For every smooth $d$-dimensional manifold $M$ with non-empty boundary, and for every smooth maps $f_0,f_1:M \to N$ such that $f_0|_{\partial M}=f_1|_{\partial M}$, there exist a (smooth) homotopy $f_t$ which respects the boundary, i.e such that $f_0|_{\partial M}=f_t|_{\partial M}$ for all $t$.

(Note I am only testing $N$ with "sources" $M$ of the same dimension.)

$N=\mathbb{R}^d$ is an example; take $f_t=tf_0+(1-t)f_1$.

I show below that a necessary condition is that $\pi_k(N)$ is trivial for every $1 \le k \le d$.

Question: Is this sufficient?

Edit: As showed by Qiaochu, if $\pi_k(N)$ are trivial for $1 \le k \le d$, then $N$ is contractible. So, does being contractible suffice?

(For a start, let's try to see if there exists a continuous boundary respecting homotopy, and worry later about smoothing it).

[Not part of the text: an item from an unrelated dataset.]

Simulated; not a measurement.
{"formula": "CrPO4", "space_group": "Pnma", "property": "electric field gradients and quadrupole couplings", "method": {"name": "r²SCAN+U (U = 1 eV on Cr)", "program": "dft", "known_error": "In our tests on 74 crystals, none a known magnet or with a U, 83 quadrupole couplings lay typically 10% from the measured ones, but small ones can be far off, and in four salts with nearly degenerate d orbitals Fe's Mössbauer splittings were mostly 1.6 to 3 times too large."}, "notes": ["The gradients are for atoms at rest. Vzz is the tensor's principal value of largest size. A coupling is the size of eQVzz/h, for the isotope's tabulated quadrupole moment Q (Stone, IAEA, INDC(NDS)-0833, 2021). A site's number counts its element's sites in the structure's order.", "The gradients are those of the magnetic state, whose order, uneven filling of the orbitals or slight distortion can give a site a gradient or an asymmetry that the structure's symmetry forbids. Where it makes a site's atoms differ, the largest is given. An NQR line leaves out the hyperfine field of that order, which would split it.", "The remaining notes are on the crystal's structure and ground state.", "In our tests on oxides, the gap in r²SCAN with a U missed measured ones by 0.5 eV on average, and was about as often too wide as too narrow.", "r²SCAN+U can choose the wrong magnetic order, or give one to a crystal that really has none."], "caution": "Some of these results are doubtful; see the notes after them.", "structure": {"cell": {"a": 9.739, "b": 5.619, "c": 4.694}, "sites": [["Cr", "4c", 0.2307, 0.25, 0.0521], ["P", "4c", 0.4127, 0.25, 0.6146], ["O", "4c", 0.0642, 0.25, 0.8202], ["O", "4c", 0.3884, 0.25, 0.2975], ["O", "8d", 0.1646, 0.5388, 0.2685]], "relaxed_in": "r²SCAN+U (U = 1 eV on Cr)", "starting_structure": "a calculated one from the Alexandria database"}, "values": {"sites": {"Cr": {"Vzz_1e21_V_per_m2": -5.09, "asymmetry": 0.12, "isotope": "53Cr", "quadrupole_coupling_size_MHz": 18.5, "highest_NQR_line_MHz": 9.26}, "P": {"Vzz_1e21_V_per_m2": 2.84, "asymmetry": 0.95}, "O1": {"Vzz_1e21_V_per_m2": 9.99, "asymmetry": 0.17, "Vzz_axis": "along a", "isotope": "17O", "quadrupole_coupling_size_MHz": 6.18, "highest_NQR_line_MHz": 1.84}, "O2": {"Vzz_1e21_V_per_m2": 9.9, "asymmetry": 0.22, "Vzz_axis": "towards a neighbouring P", "isotope": "17O", "quadrupole_coupling_size_MHz": 6.13, "highest_NQR_line_MHz": 1.82}, "O3": {"Vzz_1e21_V_per_m2": -9.4, "asymmetry": 0.69, "Vzz_axis": "at 83° to its shortest bond (to P)", "isotope": "17O", "quadrupole_coupling_size_MHz": 5.82, "highest_NQR_line_MHz": 1.62}}}, "ground_state": {"method": "r²SCAN+U", "program": "dft", "energy_above_hull_meV_per_atom": 28, "magnetic_order": "ferromagnetic", "kind_of_order_is_decided_in_this_method": false}, "notes_on_the_results": {"notes": ["By Löwdin's projections, O1's p orbital along the axis of Vzz holds 1.54 electrons, and the two across it 1.77 each on average; O2's p orbital along the axis of Vzz holds 1.54 electrons, and the two across it 1.77 each on average; O3's p orbital along the axis of Vzz holds 1.83 electrons, and the two across it 1.62 each on average. These counts move charge from anions to cations, so they compare only between sites with like neighbours, and to about 0.03 electron. In our tests such counts followed large changes of a gradient, but not always those of about 10%.", "Where the asymmetry is near 1, Vzz's sign and axis say little.", "The remaining notes are on the crystal's structure and ground state.", "The crystal lies 28 meV per atom above another structure of this formula, a measured one (COD 1544344) in space group Imma.", "The magnetic order is undecided, since the lowest states are too close to rank with confidence.", "The gap depends on the order: in r²SCAN+U and on the same k-points, another state, with opposed spins and no net moment, has a gap that is 0.15 eV wider."]}, "run_times": {"this_property": ["r²SCAN+U single point with electric field gradients (24 atoms, 144 k-points, spin-polarised): 17 s on 16 vCPUs (AMD EPYC).", "r²SCAN+U single point (24 atoms, 144 k-points, spin-polarised): 24 s on 16 vCPUs (AMD EPYC).", "Together these used 11 vCPU-minutes."]}}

Proof that $\pi_k(N)=\{1\}$ is necessary:

Suppose $N$ has the property, and let $\alpha_1,\alpha_2:(\mathbb{S}^k,p) \to (N,q)$. Since $\mathbb{S}^k \cong D^k /\partial D^k$ We can think of the $\alpha_i$ as maps $D^k \to N$ taking the boundary $\partial D^k$ to $q$.

Let $M=D^k \times \mathbb{R}^{d-k}$, and define $f_i:M \to N$ by $$ f_i(t,x)=\alpha_i(t).$$

Then $f_0|_{\partial M}=f_1|_{\partial M}$. By assumption, there exist a boundary respecting homotopy $f_s$;

Now $f_s(\cdot,0)$ is a homotopy of $\alpha_1,\alpha_2$ fixing the boundary.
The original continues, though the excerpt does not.